‘Knives Out’ Is A Shockingly Intricate Whodunnit Filled With Wild Twists And Silly Accents

Rian Johnson’s Knives Out is surely one of the most twisty-turny whodunnits ever filmed, but it rests on a foundational event so shaky that it’s hard to go along with anything that comes after. It’s an impressive movie in many ways, dizzyingly complex and intensely brainy, but if you don’t buy into the complex plot and its many (MANY) twists, they tend to be more tiresome than exhilarating. It’s a loving, labyrinthine homage to a genre I’m not sure deserves it.

In the grand tradition of Clue, Agatha Christie, Murder She Wrote etc. (most of which will be referenced directly or obliquely throughout the film), Knives Out begins with a big house, a dead body, and a cast of suspects. The body belongs to Harlan Thrombey (Christopher Plummer), a wealthy writer of mystery novels whose entire family has congregated in his Escher-esque old mansion to celebrate his 85th birthday. The housekeeper (played by the incomparable Edi Patterson from Righteous Gemstones) wakes up to find Harlan dead in the study with a slashed throat, and soon two detectives (Lakeith Stanfield and Noah Segan) plus a famous private detective named Benoit Blanc (Daniel Craig, doing a bad Southern accent again) arrive to try to piece together what happened the night before.

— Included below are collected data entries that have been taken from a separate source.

## MgZrFeGe2 [C2/m]
MACE-MPA-0 (machine-learned potential) results
lowest optical phonon at the zone centre (negative if imaginary): 74.71 cm⁻¹

## MnFePd2 [I4/mmm]
HSE results
remark: not the ground state
lowest optical phonon at the zone centre (negative if imaginary): 137.2 cm⁻¹

## Fe3Co4 [R3]
EAM (force field) results
lowest optical phonon at the zone centre (negative if imaginary): 149.8 cm⁻¹

## C2 F6 Hg2 O6 S2 [P-1], at 3 GPa
rVV10 results
lowest optical phonon at the zone centre (negative if imaginary): 36.70 cm⁻¹

## As2 Ce1 Co1 [P4/nmm]
PET-OMat-S (machine-learned potential) results
lowest optical phonon at the zone centre (negative if imaginary): 86.83 cm⁻¹

## Co1 Ni5 Pt2 [Cmmm]
PET-OMat-S (machine-learned potential) results
lowest optical phonon at the zone centre (negative if imaginary): 82.35 cm⁻¹

## Co1 Pd2 Pt1 Te6 [R-3]
MACE-MPA-0 (machine-learned potential) results
lowest optical phonon at the zone centre (negative if imaginary): 52.01 cm⁻¹

## Co1 Ga2 O6 Sr2 [C2/m]
PET-OMat-S (machine-learned potential) results
lowest optical phonon at the zone centre (negative if imaginary): -80.32 cm⁻¹

## Fe1 Ir3 Zr4 [I4/mmm]
GGA-PBEsol results
lowest optical phonon at the zone centre (negative if imaginary): 65.54 cm⁻¹

## Cr1 Ti1 V2 [Fm-3m]
GGA-PBEsol results
lowest optical phonon at the zone centre (negative if imaginary): 192.2 cm⁻¹

## C20H8N2S4 [P2_1], at 6 GPa
r2SCAN+D3(BJ) results
lowest optical phonon at the zone centre (negative if imaginary): 23.34 cm⁻¹

## Mo1 Ni2 Ta1 Ti2 [P4mm]
PET-OMat-S (machine-learned potential) results
lowest optical phonon at the zone centre (negative if imaginary): 68.60 cm⁻¹

## Ge2 N2 O1 [Cmc2_1]
GGA-PBEsol results
lowest optical phonon at the zone centre (negative if imaginary): 135.2 cm⁻¹
mean electronic relative permittivity: 4.105
long-wavelength refractive index (mean over directions): 2.026
observed: Ge2 N2 O1 (phase not stated): refractive index = 1.8 (film, GeO2 layer nitrided by long ammonia anneal)

## ScOs2Ge2 [I4/mmm]
MACE-MPA-0 (machine-learned potential) results
lowest optical phonon at the zone centre (negative if imaginary): 52.02 cm⁻¹

## ordered Ga0.5Al2.5P2N [Cm]
PET-OMAD-S+D3(BJ) (machine-learned potential) results
lowest optical phonon at the zone centre (negative if imaginary): 84.00 cm⁻¹

## Cu1 Ni6 Ti5 [Immm]
MACE-MPA-0 (machine-learned potential) results
lowest optical phonon at the zone centre (negative if imaginary): -50.49 cm⁻¹

## Al4 Ce1 Co1 [Cmcm]
PET-OMat-S (machine-learned potential) results
lowest optical phonon at the zone centre (negative if imaginary): 101.2 cm⁻¹

## Cd5ZnS2Te4 [P3m1]
PET-MAD-S 1.6 (machine-learned potential) results
lowest optical phonon at the zone centre (negative if imaginary): 18.45 cm⁻¹

## CaP2O4 [I4/mmm]
SevenNet-0 (machine-learned potential) results
lowest optical phonon at the zone centre (negative if imaginary): -563.3 cm⁻¹

## Cu1 Mg4 S5 [Immm]
MACE-MPA-0 (machine-learned potential) results
lowest optical phonon at the zone centre (negative if imaginary): 38.51 cm⁻¹

## In1 Sb1 Te2 [P4/mmm]
MACE-MPA-0 (machine-learned potential) results
lowest optical phonon at the zone centre (negative if imaginary): -60.39 cm⁻¹

## Mn1 Ru2 Ti1 [P4/mmm]
MACE-MPA-0 (machine-learned potential) results
lowest optical phonon at the zone centre (negative if imaginary): 146.0 cm⁻¹

## Ba2TlPCl2 [P-6m2]
r²SCAN results
lowest optical phonon at the zone centre (negative if imaginary): 25.77 cm⁻¹

## HfRuGa2 [Cmcm]
GGA-PBEsol results
lowest optical phonon at the zone centre (negative if imaginary): -50.97 cm⁻¹

## O2 Ta1 [I4_1/a], +4.5% shear strain between [110] and [001]
MACE-MPA-0 (machine-learned potential) results
lowest optical phonon at the zone centre (negative if imaginary): 53.37 cm⁻¹

## Cu1 Ge1 P2 [I-42d]
SevenNet-l3i5 (machine-learned potential) results
lowest optical phonon at the zone centre (negative if imaginary): 81.68 cm⁻¹

## YHgPb [P63mc]
GGA-PBEsol results
lowest optical phonon at the zone centre (negative if imaginary): -26.20 cm⁻¹

## As1 Co1 La1 [I4_1md]
HSE results
remark: doubtful: a missing or small moment may come from starting with too little spin, or none
lowest optical phonon at the zone centre (negative if imaginary): 71.48 cm⁻¹

## Au1 Ir5 [P4/mmm]
GGA-PBEsol results
lowest optical phonon at the zone centre (negative if imaginary): 67.83 cm⁻¹

## HfTaVN3 [P3m1]
PET-OMAD-S (machine-learned potential) results
lowest optical phonon at the zone centre (negative if imaginary): 105.5 cm⁻¹

## C2 O6 S2 Sb2 [C2/c], at 6 GPa
rVV10 results
lowest optical phonon at the zone centre (negative if imaginary): -63.88 cm⁻¹

## Mg1 S6 Zn5 [C222]
GGA-PBEsol results
lowest optical phonon at the zone centre (negative if imaginary): 76.79 cm⁻¹
mean electronic relative permittivity: 5.694
long-wavelength refractive index (mean over directions): 2.386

Who killed the old man? Who hired Foghorn Teahorn? During the course of their interviews, the cops discover that everyone in this overstuffed cast seems to have a motive, from Harlan’s son, Walt, who wanted to license movie adaptations (Michael Shannon) against the old man’s objections, to his lifestyle brand-launching daughter in law who’d been bilking him (Toni Collette) to his grandson who was about to have his allowance cut (Chris Evans) — plus like six other family members that I’m not going to take the time to list here. Suffice it to say, a cast of enjoyable actors are all stuffed into flashcard-sized roles where they sort of have to shout to be heard. Which creates this constant, white noise-esque drone of overacting.

There’s also Harlan’s South American nurse, Marta (Ana De Armas), who the Thrombeys constantly tell she’s “part of the family” even as their failure to correctly identify her nationality becomes a running joke. She’s also so naturally honest that she vomits every time she tells a lie, which makes her a useful narrator (though a dubious choice, as one of the weaker actors, to do the heaviest lifting). Between the race dynamic and the dynastic wealth, Knives Out is obviously trying to do some politics here. There are fights about Trump’s immigration policies and a grandson (Jaeden Martell) who we’re told is an “alt-right troll.” But it all feels more like Johnson is sprinkling buzzwords rather than exploring privilege — especially compared to all the movies and shows this year that explored it so well (Parasite, Succession, Schitt’s Creek, Ready Or Not). It’s the kind of “we’re doing politics!” allusions that make you mentally prepare for the promo tour.

Johnson’s goal, however, seems to be escapism more than satire, for a particular kind of viewer conversant in the marginalia of the Angela Lansbury extended universe. For me, escapism requires more consistency than Knives Out provides. There’s a key plot point involving a drug that not only stretches credulity, but seems to betray a fundamental misunderstanding of how drugs work. Shouldn’t I just get past that one plot point and enjoy the rest of the movie? In a different movie, perhaps. But Knives Out isn’t some compelling drama based on interesting, fully sketched characters, it’s a whodunnit populated by a series of types. About whom we’re told just enough to keep the plot moving forward. It’s a Rube Goldberg machine. That a plot this complicated could actually track is 90% of the trick. If one of the steps in the machine is just a title card that says “MAGICAL THINKING”, the whole thing becomes a lot less compelling.

This failure to assuage natural disbelief is especially surprising coming from Rian Johnson, the filmmaker who gave us one of the all-time most succinct permission-to-suspend-disbelief lines, in Looper: “I don’t want to talk about time travel, we’d be here all day, making diagrams with straws!”

Without that kind of consistency, Knives Out turns into the Famous Actor Fun Time Mugging Hour(s). Maybe I should just skip any movie where Daniel Craig does a Southern accent from now on? Clearly, the genre being attempted here was not my cup of tea. I’ll give Rian Johnson this though: “Benoit Blanc” and “Harlan Thrombey” are great mystery character names.